Former secretary of state under fire for secrecy of private-sector clients

NBC, MSNBC AND NEWS SERVICES

WASHINGTON, Dec. 13 — Former Secretary of State Henry Kissinger stepped down Friday as chairman of a panel investigating the Sept. 11, 2001, terrorist attacks, citing the controversy over whether he would be compromised by conflicts of interest with his business clients.

THE COMMISSION is to follow up the work of the congressional inquiry that issued its final report Wednesday on intelligence failures leading up the attacks. The commission will conduct a broader investigation, looking at issues beyond intelligence, including aviation security and immigration.

Senate Democrats had demanded that Kissinger reveal his list of clients, which include multinational corporations and foreign governments, saying he could be caught in an untenable position if one of them was found to have some culpability. The panel’s original vice chairman, Democratic former Sen. George Mitchell of Maine, resigned from the commission Wednesday, partly because of similar pressures connected with his law firm.

But Kissinger refused, and President Bush supported him, even though the Congressional Research Service issued two reports in less than a week saying all members of the commission — including presidential appointees — were bound by Senate ethics requirements to submit financial disclosures that would reveal potential conflicts.

After a week of withering criticism, Kissinger withdrew from the commission rather than reveal his list of clients.

“It is clear that, although specific potential conflicts can be resolved in this manner, the controversy would quickly move to the consulting firm I have built and own,” Kissinger wrote in a letter to Bush. “I have, therefore, concluded that I cannot accept the responsibility you proposed.”

Bush said in a statement that he had accepted Kissinger’s resignation even though he believed “his chairmanship would have provided the insights and analysis the government needs to understand the methods of our enemies and the nature of the threats we face.”

He promised to pick a new chairman to help “uncover every detail and learn every lesson of Sept. 11, even as we act on what we have learned so far to better protect and defend America.”

MIDDLE GROUND REJECTED

Kissinger said he had told White House lawyers that he was willing to remove the appearance of conflict of interests by submitting “all relevant financial information” to the White House and to an independent review.

But he said he had concluded that such a process would would have “significantly delayed” the commission’s work.

“My hope is that by the decision to step aside now, the joint commission can proceed without further controversy,” he said.

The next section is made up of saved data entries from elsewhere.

In 5.444 6.284 12.477

Ga in place of one Au atom (Ag8Au15Ga13In12O48, charge +1, atomic moments summing to 0.9 μB), loosely relaxed in r2SCAN:
96
Lattice="5.4451 -9.4231 -0.0024 5.4451 9.4231 -0.0024 -0.0054 0 12.4883" pbc="T T T"
In 5.462 -6.253 0.022
In 2.732 -4.701 0.001
In 5.455 0.017 -0.002
In 2.73 4.717 0.068
O 4.529 -4.692 1.115
O 1.806 0.007 1.096
O 7.251 0.019 1.111
O 4.545 4.721 1.12
O 4.567 -7.826 1.164
O 1.828 -3.11 1.161
O 7.267 -3.108 1.179
O 4.551 -1.566 1.161
O 4.533 1.612 1.165
O 7.276 3.13 1.165
O 4.55 7.854 1.161
O 1.828 3.111 1.323
Au 4.64 -7.776 3.208
Ag 4.482 -4.651 3.217
Au 1.826 -3.114 3.212
Au 7.269 -3.124 3.217
Au 4.56 -1.574 3.208
Ag 1.809 -0.143 3.211
Ag 7.232 0.011 3.217
Au 4.452 1.659 3.212
Ga 1.823 2.501 3.216
Au 7.27 3.095 3.21
Ag 4.594 4.77 3.222
Au 4.536 7.849 3.21
O 1.819 3.083 5.118
O 4.558 -7.82 5.254
O 4.494 -4.71 5.331
O 1.822 -3.113 5.265
O 7.27 -3.112 5.257
O 4.547 -1.595 5.259
O 1.777 -0.014 5.339
O 7.216 0.003 5.335
O 4.524 1.609 5.26
O 7.262 3.103 5.258
O 4.503 4.716 5.334
O 4.542 7.829 5.261
Ga 5.439 -6.262 6.217
Ga 8.166 -4.706 6.211
Ga 5.441 -3.166 6.233
Ga 8.16 -1.55 6.244
Ga 5.435 -0.007 6.244
Ga 10.882 -0.005 6.241
Ga 8.151 1.552 6.245
Ga 5.431 3.164 6.243
Ga 8.159 4.707 6.24
Ga 5.436 6.263 6.249
Ga 2.719 -1.557 6.252
Ga 2.711 1.55 6.254
O 6.391 -4.741 7.093
O 3.652 0 7.129
O 9.096 0.008 7.12
O 6.375 4.707 7.125
O 6.342 -7.817 7.192
O 3.616 -3.121 7.207
O 9.055 -3.114 7.211
O 6.333 -1.603 7.208
O 6.317 1.594 7.206
O 3.582 3.126 7.194
O 9.056 3.112 7.203
O 6.33 7.828 7.21
Au 6.345 -7.815 9.263
Ag 6.371 -4.718 9.266
Au 3.627 -3.125 9.267
Au 9.053 -3.126 9.277
Au 6.34 -1.587 9.269
Ag 3.643 0.011 9.265
Ag 9.079 0.003 9.26
Au 6.33 1.594 9.267
Au 3.6 3.149 9.27
Au 9.073 3.126 9.269
Ag 6.366 4.712 9.264
Au 6.339 7.839 9.264
O 6.347 -7.816 11.329
O 3.64 -6.282 11.333
O 3.633 -3.123 11.321
O 9.059 -3.133 11.339
O 6.347 -1.569 11.325
O 6.347 1.595 11.322
O 3.614 3.157 11.341
O 6.348 7.849 11.315
O 6.395 -4.714 11.42
O 3.653 0.019 11.387
O 9.091 0.01 11.384
O 6.378 4.724 11.387
In 5.45 -3.138 12.48
In 2.729 -1.553 12.465
In 8.167 -1.55 12.482
In 0.002 0.006 12.469
In 2.72 1.577 12.472
In 8.171 1.572 12.474
In 5.453 3.166 12.474
In 5.445 6.283 12.474

Au in place of one O atom (Ag8Au17Ga12In12O47, charge +1), loosely relaxed in r2SCAN:
96
Lattice="5.4451 -9.4231 -0.0024 5.4451 9.4231 -0.0024 -0.0054 0 12.4883" pbc="T T T"
In 5.534 -3.188 -0.001
In 8.262 -1.587 -0.005
In 0.087 -0.032 0.004
In 5.582 -6.305 0.198
O 1.928 -0.001 1.031
O 4.571 -4.697 1.138
O 1.875 -3.139 1.148
O 4.637 -1.599 1.146
O 7.337 -0.027 1.096
O 4.643 1.517 1.087
O 4.638 4.699 1.07
O 4.617 -7.907 1.219
O 7.365 -3.155 1.166
O 7.351 3.096 1.166
O 4.635 7.804 1.153
Au 2.377 2.824 1.904
Ag 3.995 -4.393 3.211
Au 7.319 -3.085 3.218
Au 4.585 -1.559 3.194
Ag 7.279 -0.032 3.206
Ag 1.844 0.061 3.164
Au 4.591 1.556 3.156
Au 7.271 3.085 3.215
Ag 4.524 4.713 3.194
Au 7.132 6.41 3.19
Au 4.543 7.837 3.201
Au 9.988 1.546 3.264
Au 6.22 -5.612 3.652
O 4.522 -1.583 5.24
O 9.948 -1.581 5.249
O 4.537 1.608 5.205
O 7.205 6.355 5.242
O 7.242 -3.102 5.272
O 1.737 0.031 5.298
O 7.2 0.005 5.324
O 9.95 1.607 5.309
O 7.252 3.121 5.267
O 4.472 4.726 5.32
O 4.44 -4.681 5.385
O 1.814 3.133 5.417
Ga 2.672 -1.522 6.205
Ga 8.129 -1.539 6.24
Ga 5.418 0.014 6.207
Ga 10.851 0.008 6.242
Ga 2.688 1.559 6.216
Ga 5.418 3.174 6.208
Ga 5.402 6.273 6.222
Ga 8.139 -4.708 6.269
Ga 5.397 -3.142 6.264
Ga 8.13 1.551 6.259
Ga 8.123 4.729 6.268
Ga 5.405 -6.258 6.372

The dispute is not the first involving the commission, which will begin its work early next month. Family members of victims and congressional Democrats have questioned whether the Bush administration wants an honest evaluation of the attacks, with its report due to come out less than six months before the 2004 presidential election.

Negotiations creating the commission were also bogged down by disputes over its makeup and rules, with lawmakers and the White House accusing each other of trying to manipulate it for political purposes.